The speaker of the evening has given to the people of this State his very best and patriotic service for a period of

thirty-four years. As a member of the Appellate Division he was practically drafted into the Court of Appeals by the Governor of this State upon the unanimous solicitation of every member of that Court. A vacancy occurring in the Chief Judgeship of the Court he was appointed by Governor Odell to fill that vacancy, and both of the great parties in this State united in nominating him for the great office which he has filled since with such distinguished ability. He has commanded the regard, aye, more, the affection of the members of the Bar of this State. He has rendered a service to the people during all this period unsurpassed by that of any other member of this Court of this State in any period of time. Now, we welcome him back to the Bar with all our hearts, and hereafter you and I, all of us who have been accustomed to call him Chief, will continue to call him the Chief. Judge Cullen. (Applause.)

Judge Cullen, in presenting his address, said:

Mr. President, members of the State Bar Association, ladies and gentlemen, before reading the address that I am to deliver to you to-night, I may say a word. I regret that in that address you, at least that part of the audience which is not composed of lawyers, may find it dreary and tiresome. But on this occasion when by the favor of the members of the Bar of this State I am permitted to address you, I have felt at liberty to criticise whatever I saw militated against my notion of liberty of the individual. In that I have found it necessary to criticise the action of the Court as well as Legislatures and laymen.

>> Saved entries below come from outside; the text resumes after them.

Calculated properties

C₅H₆N₂O₅ (space group P1̄, #2), -2.4% biaxial strain parallel to (001) by rVV10 => conduction-band effective mass 4.65 mₑ
GdCN2F (space group Cmcm), on the lattice of LaCN2F by GGA-PBEsol => net magnetic moment μ 1.40 μB per atom
ordered NaIn₀.₅Ga₀.₅S₂ (space group Amm2, #38) by r²SCAN => heat of formation -1.05 eV atom⁻¹
CrPt9Ag2 (space group P4/mmm) by HISS => N(E) within ~0.4 eV of EF 0.503 states/eV per atom, spin polarisation near the Fermi level 3.99 %, maximum spin magnetic moment on a single atom 3.292 μ_B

Task: estimate the DFT-r2SCAN result for Ca3Ir2In3 (space group Pnma).
Answer: DOS at the Fermi level 0.50 per eV per atom

Task: estimate the r2SCAN+U result for YMnO3 (space group P63cm).
Answer: average spin moment ms per Mn site including the moments it induces 4 μ_B

Task: estimate the DFT-r2SCAN result for Mg3NiPd2 (space group P-3m1).
Answer: avg. Bader charge (Mg) 1.58 e, avg. Bader charge (Ni) -1.22 e and avg. Bader charge (Pd) -1.76 e

Task: estimate the r2SCAN+U+rVV10 shifted to the HSE06 gap result for MoOCl3 (molybdenum oxytrichloride) (space group P21/c).
Answer: calculated blueshift of the absorption onset from the bandgap 0.10 eV, photon energy hν at the 10 per micron onset of direct absorption 3.69 eV, α at 589 nm (direct transitions only) 0.00 per μm and theoretical maximum power conversion efficiency of a 0.5 μm thick solar cell from direct absorption 6.7 %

Calculated properties

Compound  Symmetry  System  Method  Remark  Result
a-InGaZnO4 (low density, 5.24 g/cc)  -  In atom (neighbours O at 2.02, 2.05, 2.06 and 2.14 Å; nearest metal Zn at 3.15 Å; 2.72 Å from the defect) at interstitial H (charge 0; as H on metal; nearest metals Zn at 1.8 Å, In at 2.4 Å, Zn at 2.6 Å, In at 2.7 Å and Zn at 2.8 Å)  r²SCAN  a learned potential made the glass; the structure isn't a minimum in HSE06; this form is never the stable one in HSE06  net s spin on the atom (in its PAW sphere) -0.003 electrons; net p spin on the atom (in its PAW sphere) -0.004 electrons; net d spin on the atom (in its PAW sphere) 0.000 electrons
rock-salt zirconium mononitride  Fm-3m  Al-for-Zr substitution  GGA-PBEsol  not checked against measurements  change in formation energy at a hydrostatic volume change of -1.5% -138 meV; change in formation energy at a hydrostatic volume change of +1.5% 129 meV; change in formation energy at -2% biaxial strain in the (001) plane -355 meV; change in formation energy at +2% biaxial strain in the (001) plane 224 meV; change in formation energy at -1% strain under uniaxial stress along [100] -69 meV; change in formation energy at +1% strain under uniaxial stress along [100] 52 meV
a-Al2O3 with an OH site density of 7.2 sites/nm²  -  reaction HfCp2Cl2 → Hf(C5H5)2Cl* + Cl* (HfCp2Cl2 = dichlorobis(cyclopentadienyl)hafnium), A = 1.11 nm², P = 10 Pa  transition-state theory on rev-vdW-DF2//r2SCAN+rVV10  this method missed its lab check on sticking probabilities; one patch of a glass that a learned potential made; the slab has a lower form  log10 of the rate constant of the reaction from the adsorbed state in s⁻¹ (250 °C) 10.9
gaseous TiCl3Br⁻  -  doublet, anion of: bromotrichlorotitanium  ωB97X-D3(BJ)  -  Hirshfeld charge on the Ti atom 0.24 e; Hirshfeld charge on each Cl atom -0.31 e; Hirshfeld charge on the Br atom -0.32 e; Hirshfeld spin population on the Ti atom 0.90; Hirshfeld spin population on each Cl atom 0.03; Hirshfeld spin population on the Br atom 0.03
gaseous SbCl2(OEt)  -  name: dichloro(ethoxo)antimony  binary-encounter-Bethe (BEB) theory on Hartree-Fock orbitals with an ωB97M-V threshold  not checked against measurements  total electron-impact ionization cross section at 12 eV 0.229 Å²; total electron-impact ionization cross section at 15 eV 1.74 Å²; total electron-impact ionization cross section at 20 eV 5.49 Å²; total electron-impact ionization cross section at 30 eV 10.9 Å²; total electron-impact ionization cross section at 50 eV 15.4 Å²; total electron-impact ionization cross section at 70 eV 16.3 Å²
gas-phase dissociative electron attachment e⁻ + Cu(acac)2 → Cu(acac)⁻ + acac  -  acac: acetylacetonato  B2GP-PLYP-D3(BJ)//ωB97X-D3(BJ)  not checked against measurements  thermochemical threshold energy at 0 K 2.36 eV
atomic H adsorbed on GaAs(100)-(2×2), ending in As-S pairs  -  coverage of 0.78 nm⁻²  r2SCAN+rVV10  a bond of the surface opens  shortest bond from adsorbate H to surface S 1.37 Å
amorphous SiO2 with 4.1 OH per nm²  -  N atom (in C8H18N2W; bonded to C and W; one of 2 alike) of the adsorbed product of the step O-H* + O-W(NtBu)2(NMe2)* → (O)2W(NtBu)2* + HNMe2 (earlier: W(NtBu)2(NMe2)2 binds at O-H and loses NMe2 as HNMe2), coverage 0.69 per nm²  r2SCAN+rVV10  one small patch, and a learned potential made the glass; the surface is metastable, as it has a lower form; the product may have lower forms  bond length N-C 1.45 Å; bond length N-W 1.75 Å; height above the adsorbate-free surface's top heavy atom -0.4 Å
cubic molybdenum  Im-3m  tungsten replacing molybdenum at the pure edge (1/2)⟨111⟩ dislocation, b = 1/2⟨111⟩, line direction ⟨112⟩, slip plane (110), defect spacing of 7.7 Å along the line  RPBE on PBEsol geometries  the same calculation in r2SCAN missed its lab check in other metals; only the best place tried, as it's hardly bound or is repelled  binding energy to the dislocation (positive if they attract) 0.00 eV
tetragonal (P42/nmc) ZrO2 with Nb on 6.25% of the cation sites and N on 3.12% of the anion sites  -  stress-free, one quasi-random Zr30Nb2O62N2 cell  HSE06  not checked against measurements  calculated band gap (counting any defect levels) 4.88 eV
amorphous InGaZnO_x (In/Ga/Zn molar ratio 2/2/1)  -  Zn atom (bonded to 4 O; 3.26 Å from the defect) at interstitial H (charge -1; as H on metal; nearest metals Zn at 1.6 Å, In at 1.9 Å, In at 3.0 Å, Zn at 3.3 Å and Zn at 3.3 Å)  r²SCAN  not checked against measurements; a learned potential made the glass; usually not the lowest form at this charge; includes a lasting rearrangement of the glass; without the cell's charged background, about 0.2 eV higher per unit of positive charge; with the core hole its sign may differ  initial-state Zn 1s binding-energy shift (relative to its element's mean in the defect-free film) -0.15 eV; initial-state Zn 1s binding-energy shift (relative to the same atom without the defect) -0.70 eV
substitutional Si_Hf in the a-HfO2-based stack between W(110) electrodes, O excess 6.2 nm⁻²  -  within the amorphous HfO2 layer, d = 3.2 Å from the electrode's outermost plane, interface 1, 7 O neighbours, 8.8×10¹³ cm^-2  LAK  one site in one model  number of Bader electrons that the electrode gains from the defect 0.15; Bader charge of the Si atom 3.33 e
gas-phase reaction SiHCl3 → SiCl2 + HCl  -  -  optB88-vdW//PBE0-D3(BJ)  not checked against measurements  reaction enthalpy at 298 K 210.1 kJ/mol
(10-14)-oriented CoCl2 surface  -  reaction Co(py)* + pyridine(g) → Co(py)2* (py = pyridine) at a top Co atom (originally bonded to 5 Cl), cell area 1.49 nm²  rev-vdW-DF2//r2SCAN+rVV10  not checked against measurements  reaction energy of the ligand's uptake -0.66 eV
a-GaZnO (Ga:Zn = 1:2)  -  O atom (bonded to 3 Ga; 3.67 Å from the defect) at interstitial H (charge -1; as a hydroxyl; nearest metals Ga at 2.3 Å, Ga at 2.5 Å, Ga at 2.6 Å, Zn at 3.1 Å and Zn at 3.1 Å)  LAK on r2SCAN geometries  such values missed their lab check; a learned potential made the glass; metals trap two of the electrons, and in HSE06 such forms are almost never as stable as charge +1  quadrupole coupling C_Q of ¹⁷O 5.64 MHz
a-GaZnO (Ga:Zn = 1:1)  -  O atom (bonded to 2 Ga and 1 Zn at 1.85 to 2.05 Å), defect-free, melt-quenched sample 2  LAK on r2SCAN geometries  such values missed their lab check; a learned potential made the glass  quadrupole coupling C_Q of ¹⁷O 5.14 MHz
asymmetric 48.2° grain boundary (5 -7 1)/(-1 -1 1) (Σ15) in CsCl-type NiAl  -  -  r²SCAN  -  radius of the largest interstitial hole, to the nearest nucleus 2.11 Å
isolated neutral Li–Hg atom pair  -  μ < 0 if Hg is δ−, lowest-energy electronic solution found  scalar-relativistic r2SCAN  -  dipole moment (1.5 Å apart) -2.68 D; dipole moment (1.6 Å apart) -2.68 D; dipole moment (1.8 Å apart) 1.10 D; dipole moment (2 Å apart) 0.44 D; dipole moment (2.2 Å apart) -0.03 D; dipole moment (2.4 Å apart) -0.35 D
the reaction Ti(CH3)2Cp2(g) + 2 SiH2Cl2(g) → TiSi2(s) + 12/5 CpH(g) + 4/5 H2(g) + 4 HCl(g)  -  -  r2SCAN+rVV10//rev-vdW-DF2  this method missed its lab check, putting depositions too far uphill  electronic reaction energy 4.78 eV; reaction free energy with each gas at 1 bar (200 °C) 1.89 eV; reaction free energy with each gas at 1 bar (300 °C) 1.35 eV; reaction free energy with each gas at 1 bar (400 °C) 0.81 eV
gaseous ZrCl3(NMe2)  -  name: trichloro(dimethylamido)zirconium  ωB97M-V//ωB97X-D3(BJ)  not checked against measurements; a structure keeps a stray imaginary mode  adiabatic ionization energy 8.55 eV
cubic titanium mononitride  Fm-3m  unsupported Ø 0.48 nm nanowire with [111] axial orientation, made, modeled as a periodic Ti7N7 cell of 14 atoms  PBEsol on rescaled r2SCAN geometries  another spin state competes  density of states at the Fermi level 0.585 states/(eV atom)
monoclinic HZO  Pc  Br interstitial, atomically ordered alloy, minimum-energy site along the migration pathway  HSE06  a rival form or path lies close; not checked against measurements  relaxation volume (charge +1, Fermi level at the valence band top) 19.0 Å³; relaxation volume (charge +1, Fermi level at the conduction band bottom) 20.8 Å³
gas-phase ligand exchange MoH2Cp2 + Al(C2H5)3 → MoH(C2H5)Cp2 + AlH(C2H5)2  -  -  transition-state theory with Eckart tunneling on ωB97M-V//ωB97X-D3(BJ)  not checked against measurements  log10 of the reaction probability per collision (100 °C, high-pressure limit) -26.9; log10 of the reaction probability per collision (200 °C, high-pressure limit) -22.7; log10 of the reaction probability per collision (300 °C, high-pressure limit) -19.9; log10 of the reaction probability per collision (400 °C, high-pressure limit) -17.9
anatase TiO2 with 4 Ta for Ti and 1 Ti vacancy in 12 formula units  -  lowest arrangement found, stress-free, space group P1, the ideal anatase cell's axes a ≤ b  PBEsol on r2SCAN+rVV10 geometries  this method missed its lab check  optical permittivity along a 6.05; optical permittivity along b 6.00; optical permittivity along c 5.55
nitrogen-doped ZrO2, monoclinic P21/c polymorph, 3.12% anion-site substitution, 1.56% of O sites vacant as compensation  -  Zr32O61N2 cell, energetically most favorable orientation of this phase when held to the polar phase's (001) plane at +2% equibiaxial strain  GGA-PBEsol  not checked against measurements  mean static permittivity (at fixed strain) 20.5; static permittivity normal to the film (at fixed strain, with its long axis in the film's plane and its twofold axis in the film's plane) 22.7; mean optical permittivity 5.38; lowest principal static permittivity (at fixed strain) 17.7; middle principal static permittivity (at fixed strain) 21.2; highest principal static permittivity (at fixed strain) 22.7
B-doped wurtzite Al0.75Sc0.25N with B on 8.33% of cation sites  -  0% biaxially strained (0001) film, disorder represented by a single Al32Sc12B4N48 SQS, concerted polarization flip through the flat-layered hexagonal structure  r2SCAN+rVV10  -  spontaneous polarization (half the charge switched along c) 122.2 μC/cm²; mean travel of the anions relative to the cations 1.114 Å; effective charge of an anion over its travel -3.02 e
MeOH adsorbed on bare Ge(100), with buckled dimers (p(2×2))  -  coverage 0.78 per nm², intact  ωB97M-V//r2SCAN+rVV10  the same calculation in r2SCAN+rVV10 missed its lab check  adsorption energy (negative if bound) -0.97 eV
NHNH* dissociation to NHN* + H* at the (10-11) surface of ruthenium  -  -  RPBE//rev-vdW-DF2  -  activation barrier from the adsorbed reactant 1.01 eV; energy of the transition state relative to the gas-phase reactant -1.39 eV
zinc-blende GeSi  F-43m  Bi-for-Si substitution  HSE06  -  distance from the Bi atom to its nearest neighbour, Ge (charge +1) 2.63 Å; displacement of the Bi atom from the lattice site (charge +1) 0.06 Å
removal of one iodine atom from an isolated TaI2 molecule to leave TaI  -  -  B2GP-PLYP-D3(BJ)//ωB97X-D3(BJ)  not checked against measurements; includes a large, rough spin-orbit shift; a ground state's spin is unsure  bond dissociation energy at 0 K 4.16 eV
adsorbate-free β-Si3N4(10-10)  -  etch step *NH + HBr(g) → Br (on 1 Si) + *NH-H (HBr splitting its H-Br bond; once the site has reacted with 1 HBr), in-plane cell area of 1.32 nm²  transition-state theory on HSE06-D3(BJ)//r2SCAN+rVV10  not checked against measurements; a barrierless path may exist  log10 of the rate constant of crossing the barrier in s⁻¹ (from the adsorbed state, 25 °C) 10.9; log10 of the rate constant of crossing the barrier in s⁻¹ (from the adsorbed state, 250 °C) 11.3; log10 of the rate constant of crossing the barrier in s⁻¹ (from the adsorbed state, 600 °C) 11.5
one Sr atom on free-standing monolayer h-BN with a single B vacancy whose 3 rim atoms are replaced by O  -  -  r2SCAN+rVV10  not checked against measurements  barrier to pass through the sheet from where it lands 3.86 eV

It is due to my own reputation and to something that is of infinitely more importance than my reputation, the cause which I advocate, that I should state accurately the position of those Judges whose action I criticise, so that whatever difference of opinion there may exist between myself

and them, at least I shall not be regarded as mistating their opinions. These words are not words of apology that the situation requires, but they are of explanation, and with these words I will proceed with my address. That address is on the subject of the "Decline of Personal Liberty in America."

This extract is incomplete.